The borer, barely a brown speck, burrows into coffee berries and lays its eggs; most of them will hatch as female larvae that feed on the bean. The female borers eventually disperse, leaving behind the males and a degraded product. Left unchecked in the field, the borer reproduces at an alarming rate, sowing devastation in its wake.

Given that Hawaii coffee is a premium product grown on every major island, the response to this threat demonstrates the benefits of treating agriculture as a statewide asset, with oversight by state regulators applying common-sense, uniform rules.

So far, the beetle has been found on Hawaii island and Oahu; it has not been officially reported on Kauai and Maui. Strong measures are required to keep the beetle contained while allowing growers to sell their product statewide. Those measures should include hiring more state agricultural inspectors for both quarantine and quality control.

When the borer was discovered in Kona in 2010, and Kau the following year, coffee growers and the state Department of Agriculture acted in concert to fight back. The state placed a quarantine on Hawaii County, restricting the movement of green coffee beans, plants and equipment among the islands. Coffee growers adopted aggressive measures to contain the beetle, including use of organic fungal pesticides, freezing or heat treatments, increased inspections and removal of coffee berries on the ground, where the beetle likes to live.

On Hawaii Island, the efforts have paid off. Good management practices have contained the pest, although at a significant cost to growers. The state estimates that some farms have kept infestation down to about 20 percent of the crop.

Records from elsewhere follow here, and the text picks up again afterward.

Crystal, Space group, Theory, Bulk modulus [GPa]
tetragonal AuIrTi4, No. 123, hybrid DFT (HSE06), 172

Compound	Symmetry	Method	Surface energy per unit area [J/m²]
La₁₆Pd₁₅AuSb₃₂(112) surface	I4̄2m, #121	r2SCAN+rVV10	0.95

Crystal & Symmetry & Case & Method & Remark & Defect formation energy [eV] \\
\hline
GaIr3Y2 & No. 194 & neutral Y antisite on the Ir site (YIr), 36-atom supercell, elemental reference states & HSE06 & doubtful: it includes the strain energy of another functional's geometry & 2.47 \\
Ba2Fe3LaO9 & No. 164 & neutral La antisite on the Ba site (LaBa), 45-atom supercell, elemental reference states & rMS-RPBEl & doubtful: it includes the strain energy of another functional's geometry & -2.64 \\
AgMg2Sc3 & No. 123 & neutral interstitial H (H_i), 24-atom supercell, elemental reference states & optB88-vdW & doubtful: it includes the strain energy of another functional's geometry & -0.38 \\
Ag2SiTe3 & No. 14 & neutral vacant Si site (VSi), 24-atom supercell, elemental reference states & PBEsol+D3(BJ) & doubtful: it includes the strain energy of another functional's geometry & 1.61 \\
Mn8Nb3Si & No. 156 & neutral vacant Mn site (VMn) (next to 6 Mn), 36-atom supercell, elemental reference states & PBEsol & - & 2.12 \\
Al4BaO8Sr & No. 44 & neutral vacant O site (VO) (site 2 of 3), 28-atom supercell, elemental reference states & SevenNet-l3i5 (machine-learned potential) & - & 6.16 \\
Ga2SrZn3 & No. 191 & neutral interstitial O (O_i), 36-atom supercell, elemental reference states & MACE-MPA-0 (machine-learned potential) & - & -3.09 \\
CoCr3Nb2 & No. 166 & neutral Cr antisite on the Co site (CrCo), 24-atom supercell, elemental reference states & r2SCAN & - & 0.23 \\
AlCo5 & No. 189 & neutral vacant Co site (VCo) (next to 2 Al and 10 Co), 36-atom host supercell, Al-rich regime & r2SCAN & - & 1.54 \\
Ba2Ga5SnSr3 & No. 187 & neutral interstitial H (H_i), 33-atom supercell, elemental reference states & PET-OMat-S (machine-learned potential) & - & 0.09 \\
AgInS2 & No. 160 & neutral vacant S site (VS) (6-fold site), 28-atom supercell, elemental reference states & LDA & doubtful: it includes the strain energy of another functional's geometry & 2.05 \\
Lu4O9Sr3 & No. 146 & neutral vacant Lu site (VLu) (site 4 of 4), 32-atom supercell, elemental reference states & OFR2 & doubtful: it includes the strain energy of another functional's geometry & 11.91 \\
AuO2Pd & No. 194 & neutral vacant Pd site (VPd), 32-atom supercell, elemental reference states & rVV10 & - & 0.86 \\
Ni6BSi2 & P31m & neutral Si vacancy, 27-atom cell, from the pure elements & PET-OMat-S (machine-learned potential) & - & 2.73 \\
CuHf6Zn5 & No. 12 & neutral Hf antisite on the Zn site (HfZn) (site 3 of 3), 24-atom supercell, elemental reference states & SevenNet-0 (machine-learned potential) & - & 0.63 \\
N5Ta3W2 & No. 187 & neutral vacant Ta site (VTa) (site 1 of 2), 40-atom supercell, elemental reference states & vdW-DF & doubtful: it includes the strain energy of another functional's geometry & 0.50 \\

Earlier this month, the beetles were found on Oahu, on Dole Food’s Waialua Estate Coffee Farms and at its mill. Apparently they had been enjoying an undisturbed life for a long time; they are dispersed throughout the 155-acre farm and were found accidentally, by researchers studying the flowering of coffee plants.

Again, the Agriculture Department and the grower acted. The same quarantine rules applied to Hawaii island now apply to Oahu. Dole has adopted control methods similar to other growers.

Nonetheless, the experience shows some weaknesses still inherent in Hawaii’s agricultural sector. Stricter inspection protocols and oversight by the Agriculture Department, supported with more resources, would help contain such destructive pests.

The industry itself must do more as well. More frequent inspections by Dole might have turned up the problem before it became widespread.

Furthermore, no one knows how the beetle got to Hawaii Island or Oahu. Making sure it doesn’t become widespread on Kauai or Maui will require more careful tracing of coffee shipments between the islands. Also, beefing up local agricultural research could lead to better ways to control pests in Hawaii, not just for coffee, but for other Hawaii crops now under siege, including beehives, taro and green leafy vegetables.

If local agricultural products are to move smoothly among the islands, regulations must be clear, predictable and effective. They can’t be applied piecemeal, county-by-county, as has been attempted through recent county anti-GMO ordinances.

Yes, some of the pest-fighting solutions require money, and there’s never enough of it. But given the choice between having a coffee industry or having the coffee berry borer, the payoff well exceeds the investment.